The Philippines continues to seeks US trade benefits following typhoon Haiyan (Photo credit: Save the Children)

The Philippine garment industry says it will relaunch its lobbying efforts to push a law through the US Congress giving it privileged access to American markets, after the shelving of the long-anticipated Save Our Industries Act (SAVE Act).

SAVE would have given a range of Philippines-made apparel duty-free access to the US. However, the Filipinos have been forced to think outside the box since news broke that the bill now has to wait until the next US Congress, which takes office in January 2015.

“The original SAVE Act bill no longer exists – it’s dead in Congress. We have to refile and give the drive a new name,” said Robert Young, president of the Foreign Buyers Association of the Philippines (FOBAP).

“We will tie it to Yolanda [2013’s monster typhoon Haiyan], naming it something like ‘Help the Philippine Textile Industry.'” Young elaborated that this should be modelled on the US’s Help HAITI Act of 2010, implemented after the Caribbean country’s devastating earthquake.

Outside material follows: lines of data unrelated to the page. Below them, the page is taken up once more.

- bilayer Nb2GaS2 in the 1T phase: ML-r²SCAN+rVV10 (remark: this method failed a lab check) work of separation 0.418 J/m²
Estimates, from a fitted model

Columns: ML-estimated elastic constant C12 [GPa]; ML-estimated formation energy [eV/at.]; ML-estimated elastic modulus E [GPa]; ML-estimated Debye temperature [kelvins]; ML-estimated coefficient of thermal conductivity [W/(m K)]
YGa₃SiNi, 61, -0.59, 140, 359, 18.7
Li7Ca3, 10.6, -0.02, 11, 255, 65
SrCu₂Cl₂N₄O₁₆, 20.3, -0.57, 31, 269, 1.58
Fe0.82Pd0.18, 131, -0.02, 180, 386, 61
LiCrSe₂, 32.9, -1.0, 79, 286, 1.75
BaCl₃Rb (No. 221), 10.5, -2.7, 25, 182, 1.06
SiMo₅C₂, 201, -0.23, 340, 503, 17.8
Ni₀.₂₆Co₀.₇₄, 163, -0.05, 220, 468, 126
CaTlF₃, 28.3, -3.2, 62, 263, 1.38
Br₀.₈Cl₀.₂K (No. 225), 6.5, -2.1, 20, 178, 2.78
Cs₂Rb₂TeO₅, 20.3, -1.7, 37, 197, 0.71
GdNi₂N₂C, 115, -0.53, 180, 399, 12.7
SrN1.9Br0.1O6, 27.8, -1.1, 33, 291, 1.90
Mg2MnO4, 103, -2.6, 200, 670, 6.3
LuB2Rh2C, 184, -0.59, 170, 330, 23.4
YbSi₂Rh₃, 92, -1.0, 230, 390, 22.7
Estimates from a network trained on simulations (not calculations).

When intermetallic Mn3Pd (001) in Pmmm, orthorhombic is calculated with ML-r2SCAN, the surface energy is 1.6 J/m².
When ordered Rb0.5Na0.5HO in P1, triclinic is calculated with ML-r2SCAN (remark: without LO-TO splitting), the highest zone-center phonon is 3451 cm⁻¹.
We ran ML-r2SCAN+U on Co3(BO3)(PO4) in Cm, monoclinic and found that its electron effective mass is 17 electron masses.
We ran ML-r2SCAN on Yb in dilute solid solution in Mo in Im-3m, cubic and found that its heat of solution from its element is 1.9 eV.
When Ca12Si3S16(SH)4 in P21212, orthorhombic is calculated with ML-r2SCAN, the predicted band gap is 3.0 eV.
We ran ML-r2SCAN+rVV10 with HSE06 band edges on the cubic ZrO2 (110)/pyrochlore Gd2Ti2O7 (110) heterojunction (remark: 4f levels left out) and found that its valence offset (film less substrate) is 0.7 eV.
When La dissolved in Co (hcp) at 750 K is calculated with ML-r2SCAN, the free energy of segregation to grain boundaries is -1.8 eV.
When ZrCo3Si2Ni6 in R3m, rhombohedral is calculated with ML-r2SCAN, the predicted band gap is 0.0 eV.
We ran ML-r2SCAN+rVV10 with HSE06 band edges on the tetragonal Ba3SiO5 (001)/tetragonal SnO2 (100) heterojunction and found that its valence offset (film less substrate) is 2.2 eV.
When intermetallic MgAg4Ga4 in C2/m, monoclinic is calculated with ML-PBEsol, the formation energy is 0.0 eV per atom.
When an In0.3125Al0.5Ga0.1875As/In0.3125Ga0.6875As0.5P0.5 heterostructure on In0.5Ga0.5As(001) is calculated with ML-HSE06+SOC (remark: this method failed a lab check), the hole barrier from the first layer into the second is -0.2 eV.
We ran ML-r2SCAN+rVV10 on amorphous 64.4ZrO2–14.9Ta2O5–20.7GeO2 (mol%) (remark: a learned potential made the glass) and found that its Young's modulus is 111 GPa.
{"formula": "film of MgCl2 (0001) on CaIn2P2 (0001)", "xc": "ML-r²SCAN+rVV10", "shortest interatomic distance across the interface [Å]": 3.39}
bismuth scandium oxide BiScO3 (#194), (10-10) surface plane, from the bulk band edges by ML-HSE06 -> ionization potential (IP) 5.65 eV
CsNiBr3 (P63/mmc), (11-20) surface, from the bulk band edges by ML-HSE06 -> ionization potential (IP) 6.92 eV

Properties predicted by machine learning:

YPt2Sn in I41/amd, (1 1 2) face; ML-DFT (r2SCAN); workfunction: 3.92 eV
Mo3Al2C (110) on top of AlN (10-10); ML-r2SCAN+rVV10 with HSE06 band edges (remark: this method failed a lab check); electron barrier height: 2.62 eV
LaInSi (No. 12); ML-DFT-HSE06; estimated VBM–CBM gap: 0.00 eV
Cs2RbIrCl6 (Fm-3m); ML-DFT-HSE06; estimated VBM–CBM gap: 3.62 eV
Si6Ge9S20 (No. 14); ML-HSE06+D3; estimated VBM–CBM gap: 2.55 eV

Private sector advocacy groups have been urging the Philippines Department of Trade and Industry to quickly craft such a new initiative. They claim Philippines government officials have indicated the United States Agency for International Development (USAID) could promote such a bill.

“This will have to go through process, but we hope our new drive might somehow facilitate a sympathy switch in Washington,” Young said.